The output of comparator 1030 is also connected to the inverting input of comparator 1040 via node 118. The positive supply terminals of comparators 1030 and 1040 are connected to the +16 V supply node 102. The non-inverting input of comparator 1030 is connected to node 116. The inverting input of comparator 1030 is connected to the output of the power supply, node 106. An 11 kΩ resistor 1034 is connected between node 118 and ground. A 10 kΩ resistor 1032 is connected between node 118 and node 114.

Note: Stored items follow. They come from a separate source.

Simulation summary

Q: What does HSE06 hybrid DFT give for Zr replacing Si neighboring interstitial Li in α-quartz SiO$_{2}$ in P3$_{2}$21 (remark: the host may rearrange around Zr_Si–Li_i(-1); shallow levels aren't counted)?
A: The q$_{min}$ (most negative stable charge) is -1 e.

Q: What does r2SCAN with HSE06 band edges give for a vacant Ca site in Ca$_{2}$Se$_{3}$O$_{8}$ in P$\bar{1}$ (lattice site 2i, frac. coords [0.26, 0.54, 0.65]) (remark: further charges may be stable)?
A: The (+2/0) thermodynamic transition level above the valence band edge is 0.34 eV, the (+2/0) thermodynamic transition level below the conduction band edge is 4.58 eV, the (−1/−2) thermodynamic transition level above the valence band edge is 2.00 eV and the (−1/−2) thermodynamic transition level below the conduction band edge is 2.92 eV.

Q: What does r2SCAN meta-GGA give for a (001)-oriented surface of ErB2C2 in P4/mbm (top layer half a plane of Er, then B2C2)?
A: The vacuum work function is 3.45 eV.

Task: estimate the r2SCAN with HSE06 band edges result for La replacing Y in hexagonal Y$_{2}$O$_{3}$ in P$\bar{3}$m1.
Answer: number of unpaired electrons in the +1 charge state 1, number of unpaired electrons in the 0 charge state 0.00, number of unpaired electrons in the -1 charge state 1 and number of unpaired electrons in the -2 charge state 0.00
DFT results

PET-OMat-S (machine-learned potential) predicts that Rb2MnFeC6N6 (space group Fm-3m) (-1% strain applied along the [111] axis) has a volume of 15.6 Å³ per atom.

r²SCAN predicts that YAlCO (space group R-3m) has a volume of 13.4 Å³ per atom.

GGA-PBEsol gives Al6BAs7 (space group R3m) a volume of 21.6 Å³ per atom.

r²SCAN gives Ta7Pt6 (space group R-3m) a volume of 16.7 Å³ per atom.

HSE predicts that Pb2CuInO3S (space group P4/nmm) has a volume of 16.3 Å³ per atom.

HSE gives In2Ga4AlP7 (space group R3m) a volume of 21.9 Å³ per atom.

r²SCAN predicts that Bi2O2Se (space group I4/mmm) has a volume of 18.6 Å³ per atom. When it is measured, the volume is 18.49 Å³/atom (diffraction).

r²SCAN predicts that Pd2AgCu2In (space group P-6m2) (8 GPa) has a volume of 14.5 Å³ per atom.

PET-OMat-S (machine-learned potential) predicts that Mn6NiBi2 (space group P-62m) (remark: doubtful: it relaxed to a cell whose proportions differ from the given one's by over 8%) has a volume of 18.2 Å³ per atom.

HSE gives SrV2O6 (space group P-31m) a volume of 12.7 Å³ per atom. When SrV2O6 (Pnma) is measured, the volume is 12.49 Å³/atom (diffraction).

rev-vdW-DF2 gives La2GeBr2 (space group P-3m1) a volume of 33.1 Å³ per atom.

rev-vdW-DF2 predicts that TlOBr (space group Pmmn) has a volume of 23.5 Å³ per atom.

PET-MAD-S 1.6 (machine-learned potential) gives CdHg3Mg4S2Se6 (space group Cm) (+1% strain applied along the [010] axis) a volume of 27.1 Å³ per atom.

SevenNet-l3i5 (machine-learned potential) predicts that β-tridymite SiO2 has a volume of 17.3 Å³ per atom. As measured, it has a volume of 15.23 Å³/atom (diffraction).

A 5.1 Volt zener diode 1038 is connected between node 120 and ground. The anode of zener diode 1038 is connected to ground; the cathode of zener diode 1038 is connected to node 120. A 1.3 kΩ resistor 1036 is connected between node 120 and node 114. A 4.75 kΩ resistor 1042 is connected between node 120 and node 122. Node 122 is also connected to the non-inverting input of comparator 1040. A 270 kΩ resistor 1044 is connected between node 122 and node 112. The output of comparator 1040 is connected to node 112.
A 470 uF capacitor 1006 is connected between node 102 and ground. A 2 kΩ resistor 1010 is connected between node 102 and node 112. The base of an NPN transistor 1046 is connected to node 112. The base of a PNP transistor 1048 is connected to node 112. The emitters of both NPN transistor 1046 and PNP transistor 1048 are both connected to node 110. The collector of PNP transistor 1048 is connected to ground. The collector of NPN transistor is connected to node 102.
A 4.75 kΩ resistor 1018 is connected between node 102 and node 108. A 49.9 Ω resistor 1020 is connected between node 110 and node 108.
The source and substrate of MOSFET 1002 are connected to node 102. MOSFET 1002 may be a p-channel enhancement FET such as an IRF7306 or its equivalents available from International Rectifier Corporation. The gate of MOSFET 1002 is connected to node 108. The drain of MOSFET 1002 is connected to node 104. A schottky diode 1012 with a 40-volt breakdown voltage is connected between node 104 and ground. The anode of schottky diode 1012 is connected to ground. Inductor 1004 is connected between node 104 and 106. The value of inductor 1004 is 72 uH in the preferred embodiment, but other values may be used.
Finally, a 330 uF bypass capacitor 1014 is connected between 106 and ground. It is the series resistance of capacitor 1014 that replaces a current sense resistor. This reduces part count and cost.
From the foregoing, it will be apparent that the invention provides a novel and advantages design for a switching power supply. The design reduces part count and hence cost by eliminating the need for a current sense resistor. The circuit will work with zero load. Finally, the circuit can be scaled for higher loads very easily.
Although a specific embodiment of the invention has been described and illustrated, the invention is not to be limited to the specific forms or arrangements of parts so described and illustrated. The invention is limited only by the claims.